Job Script Example 05 pyRAD
This is an example of using PyRAD. The example may be found in:
/mnt/HA/opt/Examples/Example05
Please see the README file in that directory.
Introduction
This is a translation of the author's tutorial.[1] The original tutorial is presented in a Jupyter[2] notebook, which merely runs a lot of standard Linux commands.
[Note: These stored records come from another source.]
Computed properties of Ru3NiGa2 (P-3m1)

This crystal was built from Rh3NiGa2 (P-3m1; itself a constructed crystal) by replacing Rh by Ru.

Method
The geometry is from r2SCAN (VASP, 450 eV cutoff) under symmetry constraints. Values from the machine-learned potential PET-OMat-S and BEEF-vdW (VASP) follow a separate relaxation.

Computing times, on virtual CPUs of a shared AMD EPYC server
Method | k-points | One run
r2SCAN (VASP) | 11×11×8 | not given
BEEF-vdW (VASP) | 11×11×8 | not given
RPA@PBEsol (VASP) | n/a | not given
PET-OMat-S | n/a | under 1 s on 1 CPU
PBEsol+DMFT (w2dynamics) | 14×14×10 | 21 min on 8 CPUs
One run is the wall time to compute the 6-atom cell from scratch, at fixed geometry with those k-points, plus any analysis of its bands, orbitals and charges, which differs between methods. The RPA's time for a cell covers about twenty starts of its program, on the primitive cell and several k-meshes, which count as one run. DMFT's k-points and times are for primitive cells, which can have fewer atoms, and one run covers its bands and all the iterations of its loop.

The properties listed below are for a state with no moment on Ni. BEEF-vdW is a GGA with nonlocal correlation for dispersion forces, fitted with surface chemistry in mind. The density of states is a broadened average over interpolated bands, and can be 20% or more from the value at the Fermi level itself.

Structure
The crystal is trigonal (P-3m1). Its primitive cell in JSON:
{"lattice_angstrom": [[3.6276, 2.0944, 0.0], [-3.6276, 2.0944, 0.0], [0.0, 0.0, 5.1508]], "species": ["Ni", "Ga", "Ga", "Ru", "Ru", "Ru"], "fractional": [[0.0, 0.0, 0.0], [0.3333, 0.6667, 0.6678], [0.6667, 0.3333, 0.3322], [0.0, 0.0, 0.5], [0.3333, 0.6667, 0.1571], [0.6667, 0.3333, 0.8429]]}

Properties
Property | Method and value
Formation energy (eV/atom) | r2SCAN gives −0.155, PET-OMat-S gives −0.106, BEEF-vdW gives −0.134
Volume per atom (Å³) | r2SCAN gives 13.04, PET-OMat-S gives 13.40, BEEF-vdW gives 13.52
Bulk modulus (GPa) | PET-OMat-S gives 206
Density of states at E_F (states/eV per atom) | r2SCAN gives 0.86, BEEF-vdW gives 1.00

It has no band gap in r2SCAN, and the states at the Fermi level are mainly Ru d. Dynamical mean-field theory (PBEsol+DMFT in w2dynamics; U = 8.5 eV and J = 0.93 eV on Ni d; U = 4.7 eV and J = 0.62 eV on Ru d) describes the paramagnet at 600 K. Such results depend on U and J. The paramagnet is a Fermi liquid. It has a mass enhancement of 1.3 and no large unscreened d moment.

Stability
At 0 K, PET-OMat-S finds no imaginary vibration in a supercell of 48 atoms. The RPA's numerical error is about 5 meV per atom in a crystal with a clear gap and 15 in one without (40 in a magnetic metal), or at times three times that, so it doesn't resolve smaller differences. Its formation energies count from magnetic elements whose own energies can be 0.1 to 0.2 eV per atom off. In RPA@PBEsol (VASP), at the r2SCAN geometry and so with some strain energy, this crystal's formation energy from the elements is −0.171 eV/atom.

We extract them into typed-out commands, and a job script.
This translation will not include detailed commentary.
Load the necessary modulefiles:
[juser@proteusa01 pyrad-tut]$ module load python/2.7-current vsearch muscle pyrad
Download Sample Data
Download the example data set, and expand it.
[juser@proteusa01 pyrad-tut]$ wget -q dereneaton.com/downloads/simRADs.zip
[juser@proteusa01 pyrad-tut]$ unzip simRADs.zip
This should create these two files:
simRADs.barcodes
simRADs_R1.fastq.gz
Create pyRAD params.txt file
Create params.txt
:
[juser@proteusa01 pyrad-tut]$ pyRAD -n
Modify the file to look like this:
==** parameter inputs for pyRAD version 3.0.5 **======================== affected step ==
./ ## 1. Working directory (all)
./*.fastq.gz ## 2. Loc. of non-demultiplexed files (if not line 16) (s1)
./*.barcodes ## 3. Loc. of barcode file (if not line 16) (s1)
vsearch ## 4. command (or path) to call vsearch (or usearch) (s3,s6)
muscle ## 5. command (or path) to call muscle (s3,s7)
TGCAG ## 6. Restriction overhang (e.g., C|TGCAG -> TGCAG) (s1,s2)
4 ## 7. N processors (parallel) (all)
6 ## 8. Mindepth: min coverage for a cluster (s4,s5)
4 ## 9. NQual: max # sites with qual < 20 (or see line 20)(s2)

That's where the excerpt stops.